Former trustee had no entitlement to asset discovered after discharge
A man who claimed to be entitled to PPI compensation in a situation in which there had been an intervening insolvency by virtue of a trust deed has had his appeal unanimously dismissed by justices in the Supreme Court, for whom the question was whether the trust deed had been brought to an end by the trustee making a final distribution to creditors with the result that the PPI claimant (as opposed to his former trustee) was held to be entitled to the PPI payment.

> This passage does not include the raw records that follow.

These calculated values have been blurred a little, so none is exact

{"compound": "CuAu-type InGaAs2", "system": "complex of the Sn_In substitutional defect and the C-on-As substitution at nearest-neighbour separation, an ordered alloy", "method": "approximate HSE06", "energy released by the reaction C_As(-1) + Sn_In(+1) → C_As–Sn_In(0) [eV]": 0.43}
{"compound": "baddeleyite-type HfO2", "system": "Ba_Hf-Nb_Hf complex", "method": "approximate HSE06", "defect-pair binding energy for Ba_Hf(-2) + Nb_Hf(-1) → Ba_Hf–Nb_Hf(-3) [eV]": 0.13}
{"compound": "HfZrO4", "space_group": "Pc", "system": "empty Hf lattice site paired with Ta substituting for Hf at nearest-neighbour distance, an ordered alloy", "method": "approximate HSE06", "remark": "the host may rearrange around Ta_Hf–v_Hf(+1); v_Hf(0) can rearrange into a lower defect; the host may rearrange around v_Hf(0); v_Hf can rearrange into a lower defect", "association energy for Ta_Hf(+1) + v_Hf(0) → Ta_Hf–v_Hf(+1) [eV]": 0.53}
{"compound": "monoclinic ZrO2", "system": "Cl on O's site next to Y on Zr's site", "method": "approximate HSE06", "binding energy for Cl_O(0) + Y_Zr(-1) → Cl_O–Y_Zr(-1) [eV]": 0.38}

These calculated values have been blurred a little, so none is exact

approximate r2SCAN predicts that interstitial vanadium diffusion in La₂O₃ [P3̄m1] (hexagonal, +5 charge state) (remark: The lowest form's or the saddle's largest moves, in the smaller cell and then in HSE06, add up to over 0.8 Å, so HSE06's value is less sure) has a migration barrier (within the (0 0 1) plane) of 1.14 eV.

approximate r2SCAN gives Cl migration by the interstitial mechanism in ZrO2 [P42/nmc] (tetragonal, charge -1) (remark: The r2SCAN search in the smaller supercell gave a path whose top lies 0.7 eV above this path's highest saddle in that same cell; With this defect the whole of the smaller supercell can distort from the tetragonal structure, and fall in r2SCAN by 1.8 eV; The lowest form's or the saddle's largest moves, in the smaller cell and then in HSE06, add up to over 0.8 Å, so HSE06's value is less sure) a migration barrier (within the (0 0 1) plane) of 1.37 eV.

approximate HSE06 gives Ru migration by the interstitial mechanism in TiO2 [P42/mnm] (rutile, charge +2) (remark: The test that the top is a first-order saddle didn't settle) a migration barrier (along [0 0 1]) of 3.05 eV.

approximate HSE06 gives Snᵢ migration in LaAlO₃ [R3̄c] (rhombohedral, neutral) (remark: r2SCAN's barrier changed by -0.60 eV from the smaller supercell to the larger, so it may not be converged in the cell's size) a migration barrier (in all three dimensions) of 1.85 eV.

Estimated by a model fitted to DFT

indium antimonide (110)/hafnium triselenide (001)
functional: surrogate r²SCAN+rVV10
work of separation (WoS): 0.23 J/m2

ferroelectric orthorhombic zirconia (110)/indium oxide (110)
functional: surrogate r²SCAN+rVV10
work of separation (WoS): 2.98 J/m2

cubic carbon (110)/lead fluoride (111)
functional: surrogate r²SCAN+rVV10
work of separation (WoS): 0.73 J/m2

LaMg2 (110)/ScPdSb (100)
functional: surrogate r²SCAN+rVV10
remark: this method failed a lab check: work of separation
work of separation (WoS): 1.84 J/m2

rhodium (111)/β-silicon nitride-structured silicon nitride (0001) interface
functional: surrogate r²SCAN+rVV10
remark: this method failed its lab check
interfacial cleavage energy: 2.71 J/m2

trinickel diselenide (01-12)/bismuth selenide (0001)
functional: surrogate r²SCAN+rVV10
remark: this method failed a lab check: work of separation
work of separation (WoS): 0.23 J/m2

Y4C5 (100)/RbYS2 (0001)
functional: surrogate r²SCAN+rVV10
remark: this method failed a lab check: work of separation
work of separation (WoS): 0.19 J/m2

LiPb (01-12)/V3Sn (100)
functional: surrogate r²SCAN+rVV10
work of separation (WoS): 1.85 J/m2

rhodium (111)/SrVO3 (110) interface
functional: surrogate r²SCAN+rVV10
remark: this method has passed no lab check, and failed one on pairs that react
interfacial cleavage energy: 1.42 J/m2

calcium (100)/yttrium monoselenide (100)
functional: surrogate r²SCAN+rVV10
work of separation (WoS): 1.03 J/m2

Y4C5 (110)/TaNi3 (001)
functional: surrogate r²SCAN+rVV10
work of separation (WoS): 2.97 J/m2

IrGe4 (10-11)/palladium diantimonide (100)
functional: surrogate r²SCAN+rVV10
work of separation (WoS): 1.47 J/m2

VNi3 (112)/Ti3AlN (100)
functional: surrogate r²SCAN+rVV10
work of separation (WoS): 4.05 J/m2

LaAsTe (001)/RbDyO2 (10-11)
functional: surrogate r²SCAN+rVV10
work of separation (WoS): 0.75 J/m2

gold (110)/nickel nitride (10-11)
functional: surrogate r²SCAN+rVV10
work of separation (WoS): 3.65 J/m2

mercuric fluoride (110)/BiAlO3 (11-20)
functional: surrogate r²SCAN+rVV10
work of separation (WoS): 1.88 J/m2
These calculated values have been blurred a little, so none is exact

compound; case; functional; binding energy (positive if they attract) (Fermi level at mid-gap) [eV]
m-HfO₂; Ca-Li pair (Ca_Hf–Liᵢ); approximate hybrid DFT (HSE06); 0.62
Machine-learning estimates, not calculations

| Formula | Functional | Remark | W_sep [J m⁻²] |
|---|---|---|---|
| I41md NbP(101) on P63/mmc InSe(0001) | ML-predicted r2SCAN+rVV10 | this method failed a lab check: work of separation | 0.7 |
| tetragonal Zr2Ni(110) on top of hexagonal TiB2(0001) | ML-predicted r2SCAN+rVV10 | - | 7 |
| Mn5Si3-type Ti5Si3(10-10) on top of orthorhombic CaTi2O4(001) | ML-predicted r2SCAN+rVV10 | - | 2.8 |
| P6/mmm YCo5(10-10) on R-3m LiCoO2(0001) | ML-predicted r2SCAN+rVV10 | this method failed a lab check: work of separation | 1.6 |
| cubic YB12(110) on top of ferroelectric orthorhombic HfO2(110) | ML-predicted r2SCAN+rVV10 | this method failed a lab check: work of separation | 2.9 |
| hexagonal Zr3Al3C5(0001) on top of D03-ordered Fe3Al(110) | ML-predicted r2SCAN+rVV10 | - | 3 |
| rhombohedral AgScO2(01-12) on top of orthorhombic SrZnO2(101) | ML-predicted r2SCAN+rVV10 | - | 1.3 |
| zircon-type CaCrO4(101) on top of orthorhombic SnS(100) | ML-predicted r2SCAN+rVV10 | - | 0.4 |
| cubic CoSi(110) on top of cubic Li2Se(110) | ML-predicted r2SCAN+rVV10 | this method failed a lab check: work of separation | 1 |
| Im-3m Mo(111) on F-43m BeTe(110) | ML-predicted r2SCAN+rVV10 | this method failed a lab check: work of separation | 2.3 |
| R-3c Ga2O3(0001) on P41212 TeO2(101) | ML-predicted r2SCAN+rVV10 | - | 1.2 |
| Zr(0001)–β-gallia-structured Al2O3(100) interface | ML-predicted r2SCAN+rVV10 | this method failed a lab check: a work of adhesion's change between two substrates | 1.3 |
| CrB-type NiB(110) on top of body-centered cubic Ra(110) | ML-predicted r2SCAN+rVV10 | - | 2.1 |
| P-3m1 SrMg2Sb2(0001) on R-3m NaErS2(0001) | ML-predicted r2SCAN+rVV10 | - | 0.6 |
| P-6m2 NbN(10-10) on Fm-3m Ca(111) | ML-predicted r2SCAN+rVV10 | - | 2.4 |
| Pm-3m SrHg(110) on Aea2 Si2CN4(100) | ML-predicted r2SCAN+rVV10 | this method failed a lab check: work of separation | 1.4 |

Estimated by a model fitted to DFT

film of tantalum monoboride (010) on zinc antimonate (100) by surrogate r2SCAN+rVV10 (remark: this method failed a lab check: work of separation) -> work of separation 4.39 J m-2
film of yttrium sesquicarbide (100) on Hf₃Te₂(001) by surrogate r2SCAN+rVV10 -> work of separation 1.03 J m-2
film of InGaAs₂(112) [zincblende (110)] on cesium lead fluoride (110) by surrogate r2SCAN+rVV10 -> work of separation 0.57 J m-2
film of TaIr₃(111) on tantalum nitride (112̄0) [P6̄2m] by surrogate r2SCAN+rVV10 -> work of separation 3.04 J m-2
film of FeAl₆(001) on Nb₃Pt(111) by surrogate r2SCAN+rVV10 -> work of separation 4.29 J m-2
film of TiRu(100) on gallium(III) selenide (010) by surrogate r2SCAN+rVV10 (remark: this method failed a lab check: work of separation) -> work of separation 2.45 J m-2
film of AuSn(101̄0) on tantalum nitride (112̄0) [P6̄2m] by surrogate r2SCAN+rVV10 -> work of separation 1.12 J m-2
film of zirconium dihydride (112) on potassium telluride (111) by surrogate r2SCAN+rVV10 (remark: this method failed a lab check: work of separation) -> work of separation 0.82 J m-2
film of platinum(100) on zinc fluoride (101) by surrogate r2SCAN+rVV10 (remark: this method failed a lab check: work of separation) -> work of separation 0.75 J m-2
film of tantalum carbide (100) on silicon ditelluride (0001) by surrogate r2SCAN+rVV10 -> work of separation 1.12 J m-2
film of Ca₃SnO(100) on strontium hydride bromide (001) by surrogate r2SCAN+rVV10 -> work of separation 0.36 J m-2
film of zirconium germanate (112) on thorium silicate (100) by surrogate r2SCAN+rVV10 -> work of separation 2 J m-2
film of hafnium diboride (112̄0) on LiPd(0001) by surrogate r2SCAN+rVV10 -> work of separation 3.82 J m-2
Pm-3m MgAu(100) on Pm-3m SrMg(100) by surrogate r2SCAN+rVV10 -> work of separation 2.46 J m-2
film of tantalum dioxide (100) on zirconium nitride (100) by surrogate r2SCAN+rVV10 -> work of separation 1.37 J m-2
film of PrMg(111) on zirconium carbide (100) by surrogate r2SCAN+rVV10 -> work of separation 1.97 J m-2
film of LaAsTe(100) on potassium cuprate(III) (010) by surrogate r2SCAN+rVV10 -> work of separation 1.34 J m-2
film of tetragonal yttrium disilicide (101) on distrontium silicide (001) by surrogate r2SCAN+rVV10 (remark: this method failed a lab check: work of separation) -> work of separation 1.23 J m-2
film of titanium trialuminide (101) on CaAgAs(0001) by surrogate r2SCAN+rVV10 (remark: this method failed a lab check: work of separation) -> work of separation 1.39 J m-2
Sr(001) on Ti-ended Ti3SiC2(0001) (312 MAX structure) by surrogate r2SCAN+rVV10 (remark: this method has passed no lab check, and failed one on pairs that react) -> work of separation 1.58 J m-2
film of tantalum arsenide (101) on zinc(0001) by surrogate r2SCAN+rVV10 -> work of separation 1.71 J m-2
film of tantalum arsenide (001) on HfIr₃(100) by surrogate r2SCAN+rVV10 -> work of separation 5.42 J m-2
film of iron palladium (001) on TiTc(100) by surrogate r2SCAN+rVV10 -> work of separation 5.97 J m-2
P4/mmm FeNi(001) on Pm-3m CoGa(110) by surrogate r2SCAN+rVV10 -> work of separation 4.06 J m-2
film of Zr₅Te₆(101̄0) on Mo₃Ge(111) by surrogate r2SCAN+rVV10 -> work of separation 2.71 J m-2
film of lead(II) oxide (100) on Sb₂TeSe₂(0001) by surrogate r2SCAN+rVV10 -> work of separation 0.31 J m-2
Pnma MoGe2(001) on P21212 Pd7Se4(110) by surrogate r2SCAN+rVV10 -> work of separation 2.8 J m-2
film of lead telluride (110) on DyNiSb(110) by surrogate r2SCAN+rVV10 -> work of separation 1.54 J m-2
film of scandium diboride (112̄0) on tantalum phosphide (103) by surrogate r2SCAN+rVV10 -> work of separation 2.81 J m-2
film of titanium disilicide (010) [Cmcm] on rubidium hexachloroplatinate (111) by surrogate r2SCAN+rVV10 (remark: this method failed a lab check: work of separation) -> work of separation 1.4 J m-2
film of Nb₄O₅(101) on Ag₂BaS₂(101̄1) by surrogate r2SCAN+rVV10 (remark: this method failed a lab check: work of separation) -> work of separation 1.7 J m-2
tantalum(110) deposited on niobium nitride (001) (rock salt type) by surrogate r2SCAN+rVV10 (remark: this method has passed no lab check, and failed one on pairs that react) -> work of separation 3.29 J m-2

In September 2006, Mr Davidson (the Second Respondent) entered into a trust deed for the benefit of his creditors. It was a “protected trust deed” to which provisions of the Bankruptcy (Scotland) Act 1985 (1985 Act) applied. Clause 11 of the deed provided for the deed’s termination on the occurrence of one of three events, one of which was a “final distribution” of the estate.

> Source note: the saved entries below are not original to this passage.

Surrogate-model predictions

ML-estimated r²SCAN+rVV10 predicts that Pnma SrIn2O4(100) on Fm-3m K2PtCl6(111) has a work of separation of 0.76 J/m².

ML-estimated r²SCAN+rVV10 gives the orthorhombic GeSe(100)/cubic K2PtCl6(111) interface a work of separation of 0.27 J/m².

ML-estimated r²SCAN+rVV10 predicts that the wurtzite-derived Zn2PN3(100)/monoclinic ZrSe3(001) interface has a work of separation of 0.45 J/m².

ML-estimated r²SCAN+rVV10 gives Pm-3m BaMoO3(110) on Fm-3m VH2(110) a work of separation of 2.39 J/m².

ML-estimated r²SCAN+rVV10 predicts that the CsCl-type TmTl(110)/cubic Si(100) interface (remark: this method failed a lab check: work of separation) has a work of separation of 2.13 J/m².

ML-estimated r²SCAN+rVV10 gives P213 FeSi(100) on Fm-3m MgO(100) a work of separation of 1.71 J/m².

ML-estimated r²SCAN+rVV10 predicts that the fcc Pt(111)/hexagonal MoTe2(0001) interface (remark: this method failed a lab check: work of separation) has a work of separation of 1.25 J/m².

ML-estimated r²SCAN+rVV10 predicts that I4/mcm Ta5Si3(101) on P63/mmc K3As(10-10) (remark: this method failed a lab check: work of separation) has a work of separation of 1.27 J/m².

ML-estimated r²SCAN+rVV10 predicts that the cubic SrPd2(100)/cubic RuS2(100) interface (remark: this method failed a lab check: work of separation) has a work of separation of 1.89 J/m².

ML-estimated r²SCAN+rVV10 predicts that the cubic RuAl(110)/rhombohedral PdCoO2(0001) interface has a work of separation of 5.26 J/m².

ML-estimated r²SCAN+rVV10 gives the fcc Pb(100)/C15 HfMo2(100) interface a work of separation of 2.82 J/m².

ML-estimated r²SCAN+rVV10 predicts that the cubic Ir(111)/cubic V3Sb(111) interface has a work of separation of 5.39 J/m².

ML-estimated r²SCAN+rVV10 predicts that the cubic BaSe(100)/tetragonal ZnF2(100) interface has a work of separation of 0.75 J/m².

ML-estimated r²SCAN+rVV10 gives the TaN(10-10) [P-6m2]/rock-salt PaAs(100) interface a work of separation of 2.02 J/m².

ML-estimated r²SCAN+rVV10 predicts that the B27-TiB(101)/cubic VN(100) interface has a work of separation of 3.82 J/m².

ML-estimated r²SCAN+rVV10 gives the hexagonal TaB2(0001)/CsCl-type ThTe(110) interface a work of separation of 3.01 J/m².

ML-estimated r²SCAN+rVV10 gives Pm-3n Nb3Te(111) on P3121 IrGe4(0001) a work of separation of 3.7 J/m².

ML-estimated r²SCAN+rVV10 gives the tetragonal WB(112)/fcc Ag(110) interface a work of separation of 2.3 J/m².

ML-estimated r²SCAN+rVV10 predicts that the hexagonal Zr(0001)/rock-salt SrPo(100) interface (remark: this method failed a lab check: work of separation) has a work of separation of 1.27 J/m².

ML-estimated r²SCAN+rVV10 gives a film of CuPd(110) on Si-ended Mo5Si3(110) (remark: this method has passed no lab check, and failed one on pairs that react) a work of separation of 3.58 J/m².

ML-estimated r²SCAN+rVV10 predicts that the orthorhombic BiVO4(010)/rhombohedral GaF3(01-12) interface has a work of separation of 1.06 J/m².

ML-estimated r²SCAN+rVV10 predicts that the CaCu5-type YCo5(0001)/rhombohedral SnSb2Te4(0001) interface (remark: this method failed a lab check: work of separation) has a work of separation of 1.58 J/m².

ML-estimated r²SCAN+rVV10 predicts that the cubic SnF3(110)/rhombohedral RbNdSe2(10-14) interface has a work of separation of 0.57 J/m².

ML-estimated r²SCAN+rVV10 gives the hexagonal NbSe2(0001)/cubic Mg2Ge(111) interface (remark: this method failed a lab check: work of separation) a work of separation of 0.99 J/m².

Throughout this document, values are a machine-learned model's estimates of what the named functional would produce, not calculations or measurements. Some random noise has been added.

The binding energy (separated minus paired, all defects neutral) obtained with surrogate hybrid DFT (HSE06) for WSe2 monolayer with an adsorbed Sc atom sitting right next to an extra C atom on the monolayer is about 3.7 eV.
We report the surrogate r2SCAN+rVV10 relaxed separation work for Ag(001)/SnO2(110) (rutile structure) with 1.4e15 H atoms per square centimetre between film and substrate (remark: this method failed a lab check: a work of adhesion's change between two substrates) as 0.3 J/m^2.
The surrogate hybrid DFT (HSE06) functional places the binding energy (positive if they attract) (between neutral defects) for a C dopant on a Ce site next to C at an interstitial site (C_Ce–C_i) in fluorite cerium dioxide at 6.3 eV.
In surrogate hybrid DFT (HSE06), the binding energy (positive if they attract) (between neutral defects) associated with the Au_Ge–Fe_Ge complex in tetragonal GeO2 is about 0.9 eV.
For reference, the surrogate hybrid DFT (HSE06) binding energy for neutral pair from neutral constituents (energy cost of separating the pair) for the Nb$_{B}$–Se$_{As}$ complex in cubic AsB (F$\bar{4}$3m, No. 216) is about 1.29 eV.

Before he entered into the deed, Mr Davidson had been mis-sold payment protection insurance (PPI), for which the bank agreed to pay him compensation of around £56,000 in April 2015. Dooneen Ltd (the First Respondent) was Mr Davidson’s agent for the purpose of making the claim and Mr Davidson had assigned 30 per cent of any compensation received to Dooneen.

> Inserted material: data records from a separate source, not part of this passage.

Estimated by a model fitted to DFT

| crystal | theory | remark | result |
|---|---|---|---|
| Ag (111) [Fm-3m] on FeNi3 (100) [Pm-3m] | ML-r²SCAN+rVV10 | - | interface separation energy 3.07 J/m2 |
| I-42d AgGaSe2(103) on Cmcm BaZnOS(110) | ML-r²SCAN+rVV10 | - | interface separation energy 0.75 J/m2 |
| PbClF (001) [P4/nmm] on CuSbS2 (001) [Pnma] | ML-r²SCAN+rVV10 | - | interface separation energy 0.25 J/m2 |
| C2/c Pd5B2(100) on R-3 MgPdF6(0001) | ML-r²SCAN+rVV10 | this method failed a lab check: work of separation | interface separation energy 2.2 J/m2 |
| Hf3AlN (021) [Cmcm] on Tc (10-11) [P6_3/mmc] | ML-r²SCAN+rVV10 | - | interface separation energy 5.21 J/m2 |
| Pb (111)/N-terminated ε-TaN-structured TaN (11−21) interface | ML-r²SCAN+rVV10 | this method has passed no lab check, and failed one on pairs that react | work of interfacial separation per unit area 1.27 J/m2 |
| Co (100) [Fm-3m] on Ag2ZnSiO4 (010) [Pc] | ML-r²SCAN+rVV10 | this method failed a lab check: work of separation | interface separation energy 1.75 J/m2 |
| Fe2O3 (10-11) [R-3c] on BaGeF6 (01-12) [R-3m] | ML-r²SCAN+rVV10 | - | interface separation energy 0.61 J/m2 |
| IrO2 (100) [P4_2/mnm] on Na3OCl (110) [Pm-3m] | ML-r²SCAN+rVV10 | this method failed a lab check: work of separation | interface separation energy 1.31 J/m2 |
| F-43m AlAs(110) on R-3m RbDyO2(10-11) | ML-r²SCAN+rVV10 | - | interface separation energy 1.11 J/m2 |
| SiTe2 (0001) [P-3m1] on NbIr3 (100) [Pm-3m] | ML-r²SCAN+rVV10 | - | interface separation energy 2.9 J/m2 |
| CoSi (110) [P2_13] on ZrW2 (110) [Fd-3m] | ML-r²SCAN+rVV10 | - | interface separation energy 4.87 J/m2 |
| TiSe2 (0001) [P-3m1] on KHoS2 (0001) [R-3m] | ML-r²SCAN+rVV10 | this method failed a lab check: work of separation | interface separation energy 0.31 J/m2 |
| ZrB2 (11-20) [P6/mmm] on NaTmS2 (10-14) [R-3m] | ML-r²SCAN+rVV10 | this method failed a lab check: work of separation | interface separation energy 1.45 J/m2 |
| Im-3m Fe(110) on Cmce LaOS(201) | ML-r²SCAN+rVV10 | this method failed a lab check: work of separation | interface separation energy 1.76 J/m2 |
| ScPtSb (110) [F-43m] on La2TiO5 (001) [Pnma] | ML-r²SCAN+rVV10 | - | interface separation energy 1.48 J/m2 |
| WSi2 (001) [I4/mmm] on TiO (20-1) [C2/m] | ML-r²SCAN+rVV10 | - | interface separation energy 2.8 J/m2 |
| Fm-3m DyH2(110) on Fm-3m Ac(100) | ML-r²SCAN+rVV10 | - | interface separation energy 1.24 J/m2 |
| Ti2O (0001) [P-3m1] on Ru (10-11) [P6_3/mmc] | ML-r²SCAN+rVV10 | - | interface separation energy 6.47 J/m2 |
| La (111) [Fm-3m] on ZnO (10-10) [P6_3mc] | ML-r²SCAN+rVV10 | this method failed a lab check: work of separation | interface separation energy 2.34 J/m2 |
| HfB2 (11-20) [P6/mmm] on CdP2 (100) [Pna2_1] | ML-r²SCAN+rVV10 | this method failed a lab check: work of separation | interface separation energy 1.94 J/m2 |
| W (111) [Im-3m] on ZrPtGe (001) [Pnma] | ML-r²SCAN+rVV10 | - | interface separation energy 4.21 J/m2 |
| Tl (0001)/corundum-structured In2O3 (0001) interface | ML-r²SCAN+rVV10 | this method failed a lab check: a work of adhesion's change between two substrates | work of interfacial separation per unit area 1.08 J/m2 |
| CuAl2 (110) [I4/mcm] on Zr5Al3C (0001) [P6_3/mcm] | ML-r²SCAN+rVV10 | - | interface separation energy 3.76 J/m2 |
| Ni5Ge3 (100) [C2] on CaBr2 (100) [Pnnm] | ML-r²SCAN+rVV10 | this method failed a lab check: work of separation | interface separation energy 0.77 J/m2 |
| TlBiS2 (0001) [R-3m] on Sr2PdO3 (001) [Immm] | ML-r²SCAN+rVV10 | - | interface separation energy 0.31 J/m2 |
| Ca2AsI (0001) [R-3m] on InAs (111)A [F-43m] | ML-r²SCAN+rVV10 | - | interface separation energy 0.55 J/m2 |
| GaAs (100) [F-43m] on LaCrO3 (001) [Pnma] | ML-r²SCAN+rVV10 | - | interface separation energy 1.1 J/m2 |
| Ir3Si (101) [I4/mcm] on BeSiN2 (010) [Pna2_1] | ML-r²SCAN+rVV10 | this method failed a lab check: work of separation | interface separation energy 2.79 J/m2 |
| PdTe (10-10) [P6_3/mmc] on Nb3Al2C (110) [P4_132] | ML-r²SCAN+rVV10 | - | interface separation energy 2.55 J/m2 |
| AuI (001) [P4_2/ncm] on SrTiO3 (100) [Pm-3m] | ML-r²SCAN+rVV10 | - | interface separation energy 0.34 J/m2 |
| I-42m V3S(100) on Pm-3m ThRh3(100) | ML-r²SCAN+rVV10 | - | interface separation energy 4.58 J/m2 |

The dispute between the parties was about whether Mr Mond (the Appellant), as trustee, or the Respondents were entitled to the compensation. This turned on whether Mr Mond had made a “final distribution” when he distributed what he called a “first and final dividend” of 22.41 pence in the pound to the creditors in November 2010 and was discharged accordingly in circumstances where he did not know at the time that Mr Davidson had been mis-sold PPI in respect of which he was entitled to compensation.
The Lord Ordinary, Lord Jones, found in favour of the Respondents, and that decision was upheld by the Inner House. Mr Mond now appeals to the Supreme Court on the ground that the courts below had misinterpreted “final distribution”.
Judgment
The Supreme Court unanimously dismisses the appeal, with the result that Dooneen and Mr Davidson are entitled to the payment of compensation. Lord Reed, with whom the rest of the court agrees, delivers the judgment.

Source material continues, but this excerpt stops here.